He never stopped developing his craft. At the cusp of  the ’50s, he attended Manhattan School of Music, where he studied  composition. During these years, obsessed with capturing the many voices that the drums could carry, he explored Afro-Caribbean rhythms first-hand—observing Machito’s timbalero Ubaldo  Nieto on sets at Birdland, hanging out with Tito Puente, making a  pilgrimage to Port-au-Prince to visit Haitian master drummer Tiroro, and doing a Washington, D.C., concert with Asadata Dafora’s pioneering  African dance troupe with Gillespie and Parker. He extrapolated those  rhythms onto the different instruments that comprise the drum set,  and, using his extraordinary independence, wove them into elegant  designs. In 1953, he recorded his first solo drum composition, and, as  the ’50s progressed, he found ways to weave odd meters into the sound  of his groups.

“He became a great composer as far as the language of the drums and  the tradition of jazz,” said Andrew Cyrille, a Brooklyn native who recalls hearing Roach practice at the Putnam Central, a second floor space in Bedford Stuyvesant.  A friend of  Roach’s first wife, Mildred, he remained close to Roach throughout his  life. “He made his statements, expressed his philosophy, told his  stories from all the records he made. Several times I saw Max play the  ‘Battle of the Drums’ gigs they used to hold on Monday night at  Birdland, where they’d play ‘Cherokee’ or ‘A Night In Tunisia,’ which  are both AABA, in 4/4 time. When it was time for him to solo, he’d  play in 5/4, which would amaze everyone, like he’d pulled out the  joker.”

“One of the things that made a big impression on me as a young musician about his music in the ‘60s was the fact that he seemed so independent-minded about his music, and didn’t conform to the machine,” said Dave Holland. “He had the courage to step out and speak out, and organize his own things. In 1967, at Ronnie Scott’s, I played for a full month opposite Max’s band with Jymie Merritt on bass, Stanley Cowell on piano, and Charles Tolliver on trumpet. and when I joined Miles in 1968, we played opposite him for three weeks at Count Basie’s in Harlem. Hearing their ideas about writing in 9/4 and 7/4 and 5/4 gave me great food for thought, and those seeds found their way into my music.”

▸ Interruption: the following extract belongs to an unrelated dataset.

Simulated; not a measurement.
{"formula": "Sn2WO5", "space_group": "P2_1/c", "property": "surface energy and band edges", "of": {"face": "(1 1 0)", "termination": "SnO, with O at 0.19 Å, half a plane of Sn2O2 at 0.59 Å and SnWO at 1.28 Å beneath it as cut"}, "method": {"name": "r²SCAN+rVV10 on a slab, with HSE06 for the band edges that are marked so", "program": "dft", "known_error": "In our tests on ten faces, ionisation energies were on average 0.4 eV off in HSE06 and 0.8 in r²SCAN, and up to 1.1 and 1.7 too low (MgO), and seven faces' affinities 0.3 and 0.4 eV off on average, and up to 0.9 and 1.2; the surface energy is untested."}, "notes": ["The cut isn't flat, but goes round some atoms.", "The cut breaks 6.1 Sn–O (2.29 to 2.53 Å) bonds per nm², for the two new faces together.", "The slab is bare and stoichiometric. A learned potential (PET-OMat) chose its cut and starting positions, from which r²SCAN+rVV10 relaxed it, with its middle held. A reconstruction may have been missed.", "The values leave out spin–orbit coupling.", "The remaining notes are on the crystal's structure and ground state.", "The gap in r²SCAN+rVV10 is typically 20 to 30% too narrow, by our tests."], "values": {"surface_energy_J_per_m2": 0.29, "ionisation_energy_eV": 5.9, "electron_affinity_eV": 3.69, "ionisation_energy_hse06_eV": 6.19, "electron_affinity_hse06_eV": 3.33, "gap_at_face_eV": 2.21, "tensile_surface_stress_averaged_over_directions_N_per_m": 0.4, "outer_atoms_move_out_from_slab_middle_A": {"O": -0.1, "Sn": -0.12}}, "structure": {"cell": {"a": 7.943, "b": 13.651, "c": 10.61, "beta": 114.41}, "sites": [["Sn", "4e", 0.059, 0.1501, 0.1083], ["Sn", "4e", 0.1931, 0.0982, 0.7984], ["Sn", "4e", 0.2601, 0.6476, 0.041], ["Sn", "4e", 0.4036, 0.6019, 0.7297], ["W", "4e", 0.2243, 0.168, 0.4626], ["W", "4e", 0.4317, 0.6736, 0.3954], ["O", "4e", 0.0161, 0.2157, 0.4862], ["O", "4e", 0.1479, 0.0587, 0.3755], ["O", "4e", 0.1756, 0.2372, 0.2921], ["O", "4e", 0.2212, 0.7193, 0.4167], ["O", "4e", 0.3082, 0.1134, 0.6507], ["O", "4e", 0.3119, 0.1809, 0.0617], ["O", "4e", 0.3516, 0.5633, 0.3046], ["O", "4e", 0.3741, 0.7419, 0.2206], ["O", "4e", 0.4825, 0.119, 0.9201], ["O", "4e", 0.4856, 0.1773, 0.5161]], "relaxed_in": "r²SCAN+rVV10", "starting_structure": "a calculated one from the Materials Project", "slab": {"atoms": 192, "thickness_A": 19.2, "surface_cell": {"a": 10.61, "b": 15.79, "gamma": 78.0}}}, "ground_state": {"method": "r²SCAN+rVV10", "program": "dft", "energy_above_hull_meV_per_atom": 29, "magnetic_order": "none"}, "run_times": {"this_property": ["The learned potential PET-OMat, first guess at the structure, which DFT may not use (64 atoms): 24 s on 4 vCPUs (AMD EPYC).", "The learned potential PET-OMat, screening and relaxations of candidate slabs, 4 runs: from 7.0 min (at most 128 atoms, 1 face) to 20 min (at most 200 atoms, 6 faces) on 16 vCPUs (AMD EPYC), summing to 50 min.", "r²SCAN+rVV10 relaxation in a fixed cell, 6 runs (cell with vacuum): from 38 s (64 atoms, 6 k-points, 6 steps) to 3.0 min (128 atoms, 4 k-points, 10 steps) on 16 vCPUs (AMD EPYC), summing to 12 min.", "r²SCAN+rVV10 single point, 12 runs: from 14 s (64 atoms, 4 k-points, cell with vacuum) to 2.2 min (192 atoms, 4 k-points, cell with vacuum) on 16 vCPUs (AMD EPYC), summing to 9.9 min.", "r²SCAN+rVV10 single point with band energies, 5 runs: from 15 s (64 atoms, 8 k-points, bands at 1 k-point) to 5.3 min (192 atoms, 4 k-points, bands at 14 k-points, cell with vacuum) on 16 vCPUs, summing to 11 min.", "HSE06 single point with band energies (64 atoms, 6 k-points, bands at 4 k-points): 86 s on 32 vCPUs (AMD EPYC).", "HSE06 single point, 3 runs (cell with vacuum): from 69 s (64 atoms, 4 k-points) to 4.2 min (128 atoms, 2 k-points) on 16 vCPUs (AMD EPYC), summing to 8.8 min.", "Together these used 25 vCPU-hours.", "These runs were for 3 cuts of its faces together."]}}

In the late ’60s, Roach contracted Jack DeJohnette to play drums  with bassist Reggie Workman and pianist Cedar Walton in Abbey  Lincoln’s trio. “Max was an architect,” DeJohnette remembered. “When  he didn’t use piano, you could hear him comping, as if the piano were  there, in the way he painted a contour behind the soloist. I listened  and played to a lot of Max, which I still do sometimes, and I imitated  his solos, just to study them, although I went in another direction. I  loved Max and Clifford’s early records, the precision, the tight  arrangements, like ‘I Get A Kick Out Of You,’ almost like big band  arrangements in a small group, and executed with amazing  professionalism. They took great pains to give the best presentation  possible, because they wanted to be taken seriously.”

In the summer of 1970, Roach called Joe Chambers, Warren Smith, Roy  Brooks, Omar Clay, Freddie Waits and Ray Mantilla to start the  percussion ensemble M’Boom. “When we got together, Max played  recordings of written music for percussion by people like Stockhausen,  Edgar Varese and Luigi Nono,” Chambers recalled. “He said, ‘This is  what we don’t want to do; the stuff is interesting, but it’s all  written out.’ It took us a while to get a concept as a group. I  emphasize the term ‘group.’ Max always emphasized collective instead  of autocratic, to go about the thing cooperatively.”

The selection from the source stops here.